2) Potential challenges: Large deals in the forecast are failing to close.

3) Causes: Lack of relationships with the real decision makers and poor understanding about where the customer is in their buying process.

4) Questions to validate and deepen understanding of the potential challenges e.g.

  • How often do you lose deals because you lack relationships with the final decision makers?

  • What impact does this have on forecast reliability?

  • How much revenue is lost as a result of this issue?

  • What impact does this issue have on other departments?

  • If you could reduce the frequency of this problem by 25% how much additional revenue could you achieve?

  • Based on your typical margin, what would this translate into in terms of net profit?

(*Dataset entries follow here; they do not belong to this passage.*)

First-principles data

rev-vdW-DF2 predicts that subsurface interstitial H under the Ir(100) surface (1.7 H atoms/nm², most stable site 2.15 to 4.3 Å deep) (remark: this method missed its lab check on pure metals; the real surface reconstructs, unlike this one; reference state: not fully relaxed) has an energy referenced to hydrogen adsorbed on the surface of 1.60 eV.
BEEF-vdW on rescaled rev-vdW-DF2 geometries gives interstitial hydrogen beneath the stepped Mo(321) surface (H coverage 14.4 atoms/nm² (8 per cell), most weakly bound atom at its most stable subsurface site within 2.15 Å of the surface, the rest staying adsorbed) (remark: the same calculation in rev-vdW-DF2 missed its lab check on pure metals) an energy referenced to hydrogen adsorbed on the surface of 0.82 eV.
rev-vdW-DF2 gives an interstitial H atom beneath the C54-TiSi2(111) surface with Si termination (axes a < b < c, the most weakly bound atom of an adsorbed layer of 10.3 H atoms/nm² (7 per cell), with the others left on the surface, most stable site up to 2.15 Å deep) (remark: this method missed its lab check on pure metals; the clean surface is partly reconstructed; the layer reconstructs the surface, and other reconstructions may be lower) an energy referenced to hydrogen adsorbed on the surface of 0.65 eV.
rev-vdW-DF2 gives subsurface interstitial H under the Al-terminated Al3Ta(110) surface (the most weakly bound atom of an adsorbed layer of 10.0 H atoms/nm² (7 per cell), with the others left on the surface, most stable site up to 2.15 Å deep) (remark: this method missed its lab check on pure metals) an energy referenced to hydrogen adsorbed on the surface of 0.66 eV.
r²SCAN+rVV10 on rescaled rev-vdW-DF2 geometries predicts that interstitial H in the subsurface of Al/Ni-terminated NiAl(110) (H coverage 10.0 atoms/nm² (7 per cell), most weakly bound atom at its most stable subsurface site within 2.15 Å of the surface, the rest staying adsorbed) (remark: the same calculation in rev-vdW-DF2 missed its lab check on pure metals) has an energy referenced to hydrogen adsorbed on the surface of 0.64 eV.
r²SCAN+rVV10 on rescaled rev-vdW-DF2 geometries gives hydrogen interstitial in the subsurface region of Cu(111) (adsorbate density 9.9 H nm⁻² (5/cell), lowest-energy position of the weakest-bound atom for depths from 2.15 to 4.3 Å, remaining adsorbates on the surface) (remark: the same calculation in rev-vdW-DF2 missed its lab check on pure metals) an energy referenced to hydrogen adsorbed on the surface of 0.70 eV.
r²SCAN+rVV10 on rescaled rev-vdW-DF2 geometries predicts that interstitial H in the subsurface of Co/Si-terminated CoSi(100) (1.3 H/nm², most stable site at depth ≤ 2.15 Å) (remark: the same calculation in rev-vdW-DF2 missed its lab check on pure metals; the slab may have a lower magnetic state) has an energy referenced to hydrogen adsorbed on the surface of 0.95 eV.
r²SCAN+rVV10 on rescaled rev-vdW-DF2 geometries gives hydrogen interstitial in the subsurface region of Rh(111) (adsorbate density 14.2 H nm⁻² (8/cell), lowest-energy position of the weakest-bound atom for depths from 2.15 to 4.3 Å, remaining adsorbates on the surface) (remark: the same calculation in rev-vdW-DF2 missed its lab check on pure metals; the slab may have a lower magnetic state) an energy referenced to hydrogen adsorbed on the surface of 0.79 eV.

5) Capabilities: Opportunity Roadmap combined with Deal Pit-Stops

6) Expected results: 20% increase in win rate

Other potential challenges facing a Sales Manager could be pursuing the wrong opportunities or recruiting Salespeople that don’t have the right competencies. Your industry experience and company research will help you tailor these issues to the specific customer and their business situation. 

This process should be repeated for each of the roles involved in buying decisions and could even be extended to cover different industries.

If we are meeting an HR manager for instance, the potential challenges could be making sure that training sticks or the quality of the on-boarding program which in turn impacts the time it takes new Salespeople to be successful. The pain points of a Sales Manager in the software industry will be different than the pain points of a Sales Manager at a food manufacturer. That's why it is so worthwhile building up a Question Bank and tagging each question by role and industry.

Creating and updating your Question Bank is a worthwhile investment. It shortens the time it takes to prepare customer meetings well. Even if you have to tailor the potential challenges and questions to the specific customer you have saved yourself some work. And when it comes to the meeting itself you can do less talking and listen to your customer tell you about his needs.

Ask yourself

  • Are you planning your appointments as effectively as you could be?

  • Do you come out of appointments with the feeling that you talked too much?

  • Would well-prepared questions help you to do a better job?